Massachusetts regulators charged Bruce Horowitz and his company with unregistered and fraudulent investment advisory activities by taking money for his trading software, but making no trades.
The complaint calls for banning Horowitz, of Walpole, and his company, Massive Abundance, LLC, from securities business in Massachusetts, imposing a permanent cease and desist order on them, and ordering them to make full restitution to investors.
According to Secretary of the Commonwealth William Galvin, Horowitz has a record of grand larceny and fraud in New York.
“This case highlights the need for investors to check on persons offering investment advice, no matter how rosy the picture of anticipated returns,” Galvin said in a statement. “Once again I urge investors to contact my office at 800-269-5428 to check on registration status and disciplinary history before turning over any money in connection with investments.”
The complaint states that first developed trading software for his own accounts 17 years ago, then set up Massive Abundance, LLC. He moved to Massachusetts seven years ago.
According to the complaint, Horowitz met some of his victims by attending other financial advisors’ “seminar dinners” on equity indexed annuities. The complaint alleges that he presented himself as having developed proprietary trading software that would lead to high returns and profits. He promised to invest in futures and equities, but pocketed “a lion’s share of the money,” according to the complaint.
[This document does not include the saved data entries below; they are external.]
Calculated properties

[HSE06] K3Sb2 (C2/c), (110) surface, 6.4 Å film: calculated smallest direct gap = 0.594 eV
[HSE06@PBE] antifluorite Mg2Ge (Fm-3m): calculated smallest direct gap = 1.723 eV; vs expt.: smallest direct gap 1.64 eV
[HSEsol] K2UO4 (I4/mmm), (001) surface, 13.2 Å film: calculated smallest direct gap = 4.151 eV
[MVS] (1 1 0) RuAsSe surface (P2_1/c), thickness t = 8.2 Å: calculated smallest direct gap = 0.422 eV
[PBEsol] (11-20) MgAcReO6 surface (P312), thickness t = 7.9 Å: calculated smallest direct gap = 1.145 eV
[HSE06] (1 1 0) Cs2SeCl6 surface (Fm-3m), thickness t = 7.3 Å: calculated smallest direct gap = 3.915 eV
[HISS] (0 1 0) PbSnSSe surface (Cm), thickness t = 10.6 Å: calculated smallest direct gap = 1.648 eV
[r2SCAN] (0 1 0) Ga3P2As surface (Cc), thickness t = 17.5 Å: calculated smallest direct gap = 1.627 eV
[HSE06] (1 1 0) Fr2TlAlF6 surface (Fm-3m), thickness t = 6.4 Å: calculated smallest direct gap = 6.074 eV
[TM] HRhS2 (Pmn2_1), two-dimensional crystal, layer count 1: calculated smallest direct gap = 0.889 eV
[PBEsol] BaScCuTe3 (P21/m), (110) surface, 7.6 Å film: calculated smallest direct gap = 1.044 eV
[PBEsol] (11-20) Ga5NP3As surface (R3m), thickness t = 5.6 Å: calculated smallest direct gap = 0.413 eV
[LDA] MgZnSi2O6 (C2/c), (110) surface, 12.9 Å film: calculated smallest direct gap = 3.294 eV
[PBEsol] (0 0 1) BaMgO2 surface (Pnma), thickness t = 12.0 Å: calculated smallest direct gap = 3.047 eV
[HISS] (1 1 0) ordered MgS0.5Se0.5 surface (I-42d), thickness t = 10.2 Å: calculated smallest direct gap = 4.350 eV
[N12-SX] Mo2S3Te (P2/m): calculated smallest direct gap = 1.748 eV
[LDA] ZnTe (R-3m): calculated smallest direct gap = 1.126 eV; vs expt.: ZnTe (zincblende, F-43m): band gap 2.3 eV
[GW (G0W0@PBE)] (0 1 0) CoPTe surface (Pca2_1), thickness t = 17.4 Å: calculated smallest direct gap = 0.899 eV
[r2SCAN] Pb2CdS3 (Immm): calculated smallest direct gap = 1.573 eV
[HISS] PdN2O6 (P2_1/c), two-dimensional crystal, layer count 2: calculated smallest direct gap = 4.772 eV, hole effective mass mh* harmonically averaged over directions = 2.526 mₑ
[HSE06+D3(BJ)] Pt3Sn2SeS9 (Cm): calculated smallest direct gap = 1.880 eV
[r²SCAN+rVV10] W2SnS5Te (Cm), two-dimensional crystal, layer count 1: calculated smallest direct gap = 0.680 eV
[HISS] MgAg2GeS4 (I-4), (100) surface, 8.5 Å film: calculated smallest direct gap = 3.056 eV
[PBEsol] (1 0 0) AgCd2AlS4 surface (I-42m), thickness t = 8.6 Å: calculated smallest direct gap = 1.622 eV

Between November 2014 and March 2015, the complaint charges that Horowitz solicited $15,000 from a Newton investor, $10,000 of which was an upfront fee and the rest to be invested. However, in the following nine months, there was no trading activity.
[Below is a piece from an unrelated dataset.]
Compound & Theory & Remark & ΔE$_{rxn}$ (electronic) [eV] & Free energy of reaction, ΔG$_{r}$, at 200 °C and a partial pressure of 1 bar for each gas [eV] & Free energy of reaction, ΔG$_{r}$, at 300 °C and a partial pressure of 1 bar for each gas [eV] & Free energy of reaction, ΔG$_{r}$, at 400 °C and a partial pressure of 1 bar for each gas [eV] \\
\hline
the reaction IrCp(CO)2(g) + 5/4 NH3(g) → Ir(s) + 3/4 CpH(g) + 5/4 HCN(g) + 2 CO(g) + 3/2 H2(g) & optB88-vdW//rev-vdW-DF2 & this method missed its lab check, putting depositions too far uphill & 3.49 & 0.81 & 0.36 & -0.10 \\
reaction 3 MoO2Cl2(g) + 4 H2(g) → Mo(s) + 2 MoOCl3(g) + 4 H2O(g) & rev-vdW-DF2 & this method missed its lab check, putting depositions too far uphill & 0.67 & 1.46 & 1.48 & 1.50 \\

“Horowitz entered into similar arrangements with other Massachusetts investors, charging upfront fees of at least 200% of the value of the investors’ trading capital and retaining those fees despite his lack of trading activity and his failure to generate profits,” the complaint noted.
In testimony before the Securities Devision, Horowitz said his software system could not properly manage the market volatility of 2015. He said he kept “tweaking” and “fine-tuning” his software system but over 238 days he made no trades in the account of the Newton investor.
“Horowitz and Massive Abundance exercised discretion over the accounts of Massachusetts investors and gained significant profit from their fraudulent and unregistered activity,” the complaint states.